I had the blessed opportunity to sleep in cramped and uncomfortable conditions. Six of us shared four 3 inch foam twin mattress that were laid out on a two-day old concrete floor. We were in a small room that was filled with all the tools, wheel barrows, and the generator in order to protect them from thieves. Myself, along with another from our group, had been given the opportunity to spend the night on the mountain at the coffee farm (and budding community center) overseen by Carlos and Melissa. The Honduran workers, who had stayed there all week, had requested our company in this half-completed shack without plumbing or electricity and only openings for windows and doors. Carlos had agreed to our stay, but I believe he made it on the condition that a door be built to the room in which we were to sleep. Later that night a pile of lumber was transformed into a beautiful door that was built and hung.
I saw it as a blessed and sacred opportunity. Even as Jesus took on flesh he was able to go and experience things he had only observed before (as God) but never felt personally (as a man). In a similar (yet so insignificant) way we were invited to share and experience in the lives of Octavio, Daniel, Cristian, and Rolman. All week we labored and sweated together; we had dug septic tanks, mixed concrete, laid water lines, and moved blocks. We had laughed, talked, cried and prayed side by side. We had earned a right to enter into this place. As we ate, drank, laughed and talked that night they shared hopes and doubts, and we reciprocated. The Lord was present and through these relationships his love and hope were communicated.
In Honduras the average worker makes the equivalent of $5 a day. And like much of Latin America, most children cannot afford to stay in school after elementary or middle school. School costs money and the family needs the child to work. The financial situation between North Minneapolis and Siguatepeque are beyond comparison, yet the core problems facing young men, women, children, and families are quite similar: Hopelessness from isolation.
My observations show me that youth on the low end of the economic ladder (from wherever) often are isolated from healthy relationships through broken homes, broken promises, and lack of opportunity. Often this social isolation and brokenness leads to deepening hopelessness, and life without hope can set the stage for a drama of self-destruction.
Back to my night at the shack, the question nagging me is, how do I repay the blessing of experience and community with my Honduran brothers? A brother of mine from South Africa has taught me about the concept of solidarity. He wrote “In this movement, [solidarity] the I and the other enter into a sacred space of commonality. In the sacred space we understand that we are different, but our difference cannot divide us in pursuing the liberating message of the good news.”
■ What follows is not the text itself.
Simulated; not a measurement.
{"formula": "SrCuNi2F8", "space_group": "Cmmm", "property": "electric field gradients and quadrupole couplings", "method": {"name": "r²SCAN+U (U = 3 eV on Cu and 2.4 eV on Ni)", "program": "our DFT code", "known_error": "In our tests on 74 crystals, none a known magnet or with a U, 83 quadrupole couplings lay typically 10% from the measured ones, but small ones can be far off, and in four salts with nearly degenerate d orbitals Fe's Mössbauer splittings were mostly 1.6 to 3 times too large."}, "notes": ["The gradients are for atoms at rest. Vzz is the tensor's principal value of largest size. A coupling is the size of eQVzz/h, for the isotope's tabulated quadrupole moment Q (Stone, IAEA, INDC(NDS)-0833, 2021). A site's number counts its element's sites in the structure's order.", "The gradient at Ni is less sure than the known error says. In our repeats of gradients over 0.3 × 10²¹ V/m² that passed our other checks, our DFT code's and VASP's sizes differed by over a quarter at 17 of 48 sites of Ni and 12 of 44 of Ir, against 4% of all others.", "The gradients are those of the magnetic state, whose order, uneven filling of the orbitals or slight distortion can give a site a gradient or an asymmetry that the structure's symmetry forbids. Where it makes a site's atoms differ, the largest is given. An NQR line leaves out the hyperfine field of that order, which would split it.", "The remaining notes are on the crystal's structure and ground state.", "In our tests on five chlorides and bromides, the gap in r²SCAN with a U was up to 1.5 eV too narrow. We have tested no fluoride, whose gap may be several eV too narrow.", "r²SCAN+U can choose the wrong magnetic order, or give one to a crystal that really has none.", "Where Cu is beyond divalent, the gap and the moments can be false: r²SCAN with a U gave both to LaCuO₃, whose films are paramagnetic metals (Wang et al., arXiv:2504.07369, 2025)."], "caution": "Some of these results are doubtful; see the notes after them.", "structure": {"cell": {"a": 6.753, "b": 7.184, "c": 6.496}, "sites": [["Sr", "2a", 0, 0, 0], ["Cu", "2d", 0, 0, 0.5], ["Ni", "4l", 0, 0.5, 0.2666], ["F", "4i", 0, 0.3326, 0], ["F", "4j", 0, 0.316, 0.5], ["F", "8o", 0.2047, 0, 0.2907]], "relaxed_in": "r²SCAN+U (U = 3 eV on Cu and 2.4 eV on Ni)", "starting_structure": "a calculated one from the Alexandria database"}, "values": {"sites": {"Sr": {"Vzz_1e21_V_per_m2": -7.29, "asymmetry": 0.84, "isotope": "87Sr", "quadrupole_coupling_size_MHz": 53.8, "highest_NQR_line_MHz": 8.43}, "Cu": {"Vzz_1e21_V_per_m2": -26.8, "asymmetry": 0.09, "Vzz_axis": "along b", "isotope": "63Cu", "quadrupole_coupling_size_MHz": 143, "highest_NQR_line_MHz": 71.4}, "Ni": {"Vzz_1e21_V_per_m2": -1.07, "asymmetry": 0.17, "isotope": "61Ni", "quadrupole_coupling_size_MHz": 4.17, "highest_NQR_line_MHz": 2.1}, "F1": {"Vzz_1e21_V_per_m2": 6.83, "asymmetry": 0.37}, "F2": {"Vzz_1e21_V_per_m2": -9.51, "asymmetry": 0.17}, "F3": {"Vzz_1e21_V_per_m2": 11.5, "asymmetry": 0.21}}}, "ground_state": {"method": "r²SCAN+U", "program": "our DFT code", "energy_above_hull_meV_per_atom": 94, "magnetic_order": "antiferromagnetic"}, "notes_on_the_results": {"notes": ["By Löwdin's projections, Cu's d orbitals hold 9.15 electrons, and dxy + dx²−y² − (dxz + dyz)/2 − dz² is −0.79, with z along the axis of Vzz. These counts move charge from anions to cations, so they compare only between sites with like neighbours, and to about 0.03 electron. A positive imbalance makes Vzz more positive, but uneven p orbitals, which aren't counted, often outweigh it.", "Where the asymmetry is near 1, Vzz's sign and axis say little.", "The remaining notes are on the crystal's structure and ground state.", "The electrons with a U may settle in several states, and this is the lowest that a search found in this cell."]}, "run_times": {"this_property": ["Our DFT code, r²SCAN+U single point with electric field gradients (24 atoms, 128 k-points, spin-polarised): 36 s on 16 vCPUs (AMD EPYC).", "Our DFT code, r²SCAN+U single point (24 atoms, 128 k-points, spin-polarised): 40 s on 16 vCPUs (AMD EPYC).", "Together these used 20 vCPU-minutes."]}}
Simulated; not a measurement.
{"material": "amorphous Al₅₀Bi₅₀ oxide", "nominal_atomic_percent": {"Al": 20.0, "Bi": 20.0, "O": 60.0}, "how_its_cells_were_made": "The learned potential PET-MAD-S 1.6 cooled 6 melts of about 100 atoms (starting temperature 3700 to 3900 K) at 81 to 85 K/ps, with its pressure corrected to DFT's, to 45% of their starting temperature, and then to 300 K in a few ps. VASP, in r²SCAN+rVV10 without spin, then relaxed each glass's atoms and volume at 0 K. Springs kept the hot anions from pairing. So fast a quench leaves more disorder than a real glass has, and the composition may really crystallise or unmix.", "cell": "Number 5 of 6. One cell's values scatter about the glass's.", "atoms_in_the_cell": {"Al": 20, "Bi": 20, "O": 60}, "structure": {"method": "A learned potential's quench, last relaxed in r²SCAN+rVV10 by our DFT code.", "cubic_cell_side_angstrom": 11.38, "positions_angstrom": {"Al": [[10.21, 7.12, 0.71], [9.23, 10.72, 8.97], [0.69, 4.61, 8.19], [3.66, 5.8, 7.89], [6.56, 3.27, 0.05], [8.89, 0.29, 6.37], [5.14, 0.91, 1.7], [11.22, 6.52, 9.76], [1.54, 4.19, 2.82], [1.26, 5.13, 5.38], [2.35, 2.23, 0.92], [1.74, 8.46, 8.52], [4.49, 3.96, 2.14], [0.51, 10.91, 6.99], [4.21, 4.18, 5.16], [0.34, 1.61, 9.79], [10.66, 4.24, 0.47], [7.1, 8.22, 8.8], [3.91, 3.3, 9.88], [8.05, 9.18, 0.2]], "Bi": [[7.04, 2.46, 3.64], [6.09, 1.96, 7.27], [9.62, 5.13, 3.45], [5.59, 6.29, 10.64], [9.26, 1.24, 0.3], [8.57, 4.54, 9.06], [0.74, 9.48, 0.58], [9.88, 8.02, 7.29], [4.99, 9.23, 6.94], [2.33, 5.72, 0.17], [2.14, 2.42, 7.01], [4.27, 9.24, 2.19], [9.05, 9.08, 3.44], [1.38, 8.57, 4.93], [6.28, 0.21, 9.93], [9.66, 3.2, 6.28], [2.98, 11.34, 9.6], [3.9, 0.28, 4.56], [6.7, 6.11, 6.66], [10.94, 0.6, 3.9]], "O": [[2.97, 7.3, 8.39], [0.97, 11.21, 5.29], [9.72, 8.68, 0.19], [9.14, 11.05, 4.71], [8.15, 10.78, 10.66], [5.68, 6.89, 8.44], [10.74, 10.13, 2.63], [10.42, 1.3, 6.4], [4.51, 2.66, 6.0], [3.68, 11.22, 2.27], [10.02, 5.73, 10.95], [2.34, 4.61, 7.42], [3.42, 2.13, 8.65], [9.86, 6.99, 2.37], [1.73, 1.04, 11.0], [4.25, 9.55, 4.34], [10.61, 5.63, 8.28], [9.45, 4.03, 1.71], [0.34, 5.07, 3.82], [1.32, 2.52, 2.29], [2.69, 3.54, 11.13], [5.6, 4.54, 0.97], [0.6, 2.89, 8.6], [8.14, 6.54, 8.32], [0.05, 8.01, 8.83], [7.07, 8.01, 10.65], [10.73, 8.44, 5.13], [7.08, 4.84, 10.49], [5.7, 0.83, 3.5], [6.66, 2.04, 1.47], [0.5, 7.37, 0.04], [3.05, 4.93, 2.23], [2.27, 8.67, 1.82], [0.23, 4.1, 6.37], [7.63, 1.65, 5.79], [5.05, 11.32, 6.47], [10.37, 0.42, 9.93], [5.8, 9.64, 8.9], [5.28, 3.97, 3.75], [8.71, 9.03, 8.85], [6.97, 8.46, 6.81], [8.13, 0.3, 7.96], [5.32, 2.49, 10.46], [2.52, 4.11, 4.63], [4.23, 4.92, 9.34], [7.65, 9.53, 1.85], [5.3, 11.12, 0.34], [1.59, 9.45, 7.06], [7.96, 2.37, 10.58], [4.55, 5.52, 6.31], [10.84, 2.71, 11.0], [1.54, 6.74, 5.87], [7.02, 4.07, 7.49], [9.68, 2.95, 4.24], [3.98, 2.29, 1.69], [10.26, 10.36, 7.39], [1.25, 0.45, 8.38], [2.02, 9.49, 9.98], [1.16, 5.37, 9.77], [0.7, 4.9, 1.24]]}}, "density": {"method": "The volume that VASP's r²SCAN+rVV10 gave after the learned potential's quench.", "known_error": "It was 4% from the measured density (root mean square) in 45 oxide glasses and dense films.", "g_per_cm3": 6.4}, "thermal_conductivity": {"method": "Calculated by the harmonic theory of Allen and Feldman, in r²SCAN+rVV10 without spin, by our plane-wave PAW DFT code. That relaxed the cell's atoms again at its volume, to 0.003 eV/Å, and found its force constants by perturbation theory, at 500 eV and Γ. They were interpolated to 4×4×4 wavevectors, with the long-ranged forces of the Born charges. A mode's diffusivity sums its couplings to the others by the heat flux, and we gave that sum's delta function a Gaussian's standard deviation of 1.1 meV, which is four spacings of the lower half of the modes. The modes have Bose–Einstein statistics, and the structure is frozen at every temperature. Anharmonicity, the long free paths of sound waves, any electrons' heat and a film's interfaces are left out.", "known_error": "It usually reads low, and it failed its check on films. For about 55 bulk oxide glasses at room temperature, it gave a median 0.8 of the measured value, and 0.65 to 1.1 for eight in ten. About a quarter of those were measured as diffusivities, which we multiplied by our own heat capacities. For 19 oxide and nitride films the median was 0.8 too, but that range was 0.5 to 1.6, and it predicted the changes between one laboratory's films no better than assuming none. In–Zn and In–Ga–Zn oxides read 0.45 to 0.75, and no oxide of Hf or Zr could be checked. Other temperatures are nearly unchecked, and the cold values can be much lower still, as Si₃N₄'s was at 100 K.", "at_300_k_w_per_m_k": 0.583, "along_x_y_and_z_at_300_k_w_per_m_k": [0.52, 0.611, 0.618], "by_temperature_w_per_m_k": {"100 K": 0.266, "150 K": 0.381, "200 K": 0.471, "250 K": 0.536, "300 K": 0.583, "400 K": 0.642, "500 K": 0.675, "600 K": 0.695}}, "dielectric_response": {"method": "Perturbation theory in r²SCAN+rVV10 by our DFT code, on a shifted 2×2×2 mesh, with the ions' part from the harmonic modes at Γ. One soft mode can dominate that part in a cell.", "known_error": "These weren't themselves checked against measurements. In 356 oxide cells both constants were a median 2% above those of a method in VASP, whose static constant erred by about 25% against measured oxides. That one was 1.6 to 1.8 times too high for five of nine films with much La or Zr, and only 0.4 to 0.6 of the four highest measured constants, those of Nb₂O₅, SrTa₂O₆, LaLuO₃ and a bismuth borate.", "electronic_dielectric_constant": 4.13, "static_dielectric_constant": 18.1, "mean_born_charges_e": {"Al": 2.88, "Bi": 3.77, "O": -2.21}}, "run_times": ["r²SCAN+rVV10 relaxation, perturbation theory with a field and Allen–Feldman sums in our DFT code (100 atoms): 582 s on 16 vCPUs (AMD EPYC)."]}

Whether in Honduras or North Minneapolis people need more than stuff, they need to know their life matters. Physical needs must be met, but mere handouts fall short without a relational exchange.
Give what you can.
Receive what you need.
Plant seeds of hope.
The above recipe is foreign to a culture in which the individual is the master of her/his own destiny. To live the above and know solidarity with others will cost us all “normality” as commonly understood. Furthermore, this biblical recipe will liberate all if we come believing we are not our own but tools in the hands of a loving God.